TODAY Tech editor Paul Hochman explains how video game companies are struggling to deal with their products' problems.
/ Source: TODAY contributor

While Christmas shopping season may be a hazy idea in the heat of summer, the video game companies are already warming up for the shopping season. Or, more accurately, sweating profusely.

Why? Big problems. Due to product malfunctions in the world’s No. 1 game console, chronic undersupply of the world’s No. 2 (and fastest-growing) console, and disappointing demand in a third, the industry is undergoing its biggest shakeup in years.

And when we say “biggest” shakeup, we mean it — according to PricewaterhouseCoopers, as of the end of the 2007 holiday season, and for the first time ever, the total number of dollars spent on video games will exceed the total dollars spent on music ($37.5 billion vs. $35 billion) in the United States.

XBOX 360
The giant in the category is the world’s No. 1 console, the Microsoft Xbox 360. Microsoft has the three most popular game series — Madden, Grand Theft Auto and Halo — and has sold more than 11.6 million consoles with the idea that it’s more than just a video game. Indeed, the Xbox 360, introduced in 2005, can connect to the Internet with Wi-Fi, has a built-in ethernet port, plays DVD’s and CD’s, and lets you connect your MP3 music collection to it, as well as up to four wireless game controllers so you can play with your friends.

The strategy has worked: Xbox 360 has sold more than twice as many consoles as the No. 2 console (Nintendo’s Wii), and has sold four times as many consoles as its archrival, Sony’s PS3.

━━━━

▶ [SET OF TASKS]:
#1 According to the article on video game consoles, in what year was the Xbox 360 introduced?
#2 List every game series named in the article on video game consoles.

▶ [DATASET EXTRACT]:
━━━━

[3.966626, 4.84338, 11.342468], [5.551955, 2.723658, 10.603787], [3.967555, 7.668861, 9.946995], [5.551026, 5.549139, 9.208314], [3.966405, 3.440689, 8.494813], [5.552912, 1.29165, 7.8388], [3.973647, 6.246596, 7.108885], [5.547982, 4.171093, 6.288494], [3.964583, 2.008603, 5.788713], [0.828115, 3.588903, 15.539296], [7.112867, 8.171619, 16.817255], [8.68548, 5.810677, 17.122332], [7.074423, 3.701571, 18.064305], [8.678686, 8.6205, 18.886133], [7.094946, 6.487982, 19.422564], [8.673111, 4.38627, 20.125752], [7.088711, 6.006249, 0.42503], [8.679346, 3.904537, 1.128218], [7.094286, 1.772019, 1.664649], [8.658823, 6.690948, 2.486477], [7.10108, 4.581842, 3.42845], [8.697267, 2.2209, 3.733527], [5.581315, 6.803617, 5.011486], [8.717783, 8.383916, 14.762069], [7.132382, 6.221426, 14.262288], [8.726847, 4.145923, 13.441897], [7.137312, 9.100869, 12.711982], [8.719605, 6.95183, 12.055969], [7.135426, 4.84338, 11.342468], [8.720755, 2.723658, 10.603787], [7.136355, 7.668861, 9.946995], [8.719826, 5.549139, 9.208314], [7.135205, 3.440689, 8.494813], [8.721712, 1.29165, 7.8388], [7.142447, 6.246596, 7.108885], [8.716782, 4.171093, 6.288494], [7.133383, 2.008603, 5.788713]]}}, {"cell": "Σ5(210) tilt boundary with one Cu", "site": "interstitial, 10 neighbours at 2.42–3.02 Å and the next at 3.97", "energy_from_the_grain_eV": -1.633, "k_mesh": [4, 5, 2], "energy_eV": -879979.6225680402, "stress_GPa": [[0.6965, -0.0067, -0.2783], [-0.0067, 4.1832, -0.9513], [-0.2783, -0.9513, -2.5944]], "total_site_moment_bohr_magnetons": 0.0, "start_made_by": "relaxation in the learned potential PET-OMat", "start_angstrom": {"symbols": ["W", "W", "W", "W", "W", "W", "W", "W", "W", "W", "W", "W", "W", "W", "W", "W", "W", "W", "W", "W", "W", "W", "W", "W", "W", "W", "W", "W", "W", "W", "W", "W", "W", "W", "W", "W", "W", "W", "W", "W", "W", "W", "W", "W", "W", "W", "W", "W", "W", "W", "W", "W", "W", "W", "W", "W", "W", "W", "W", "W", "W", "W", "W", "W", "W", "W", "W", "W", "W", "W", "W", "W", "W", "W", "W", "W", "W", "W", "W", "W", "W", "W", "W", "W", "Cu"], "cell": [[9.5064, 0.0, 0.0], [0.0, 7.085652, 0.0], [0.0, 3.306638, 20.520443]], "positions": [[4.564315, 3.697164, 15.60746], [0.758792, 8.123902, 16.815387], [2.357671, 5.835156, 17.151555], [0.717626, 3.78132, 18.192806], [2.353496, 8.694156, 18.88275], [0.775432, 6.572371, 19.468191], [2.351485, 4.465569, 20.178942], [0.768005, 6.081367, 0.449635], [2.355129, 3.985276, 1.159077], [0.768332, 1.850884, 1.705769], [2.343611, 6.767863, 2.49695], [0.77436, 4.656985, 3.467955], [2.363925, 2.2923, 3.757696], [8.737628, 6.832139, 5.018191], [2.375282, 8.285834, 14.70984], [0.792585, 6.147422, 14.240342], [2.380426, 4.073222, 13.611514], [0.7913, 9.060569, 12.713035], [2.375447, 6.891755, 12.045522], [0.817075, 4.796114, 11.330811], [2.376743, 2.67882, 10.621056], [0.796289, 7.624432, 9.938486], [2.375834, 5.508799, 9.197865], [0.79578, 3.404063, 8.492853],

━━━━

▶ [YOUR WRITTEN ANSWERS]:
#1 2005

#2 Madden, Grand Theft Auto, Halo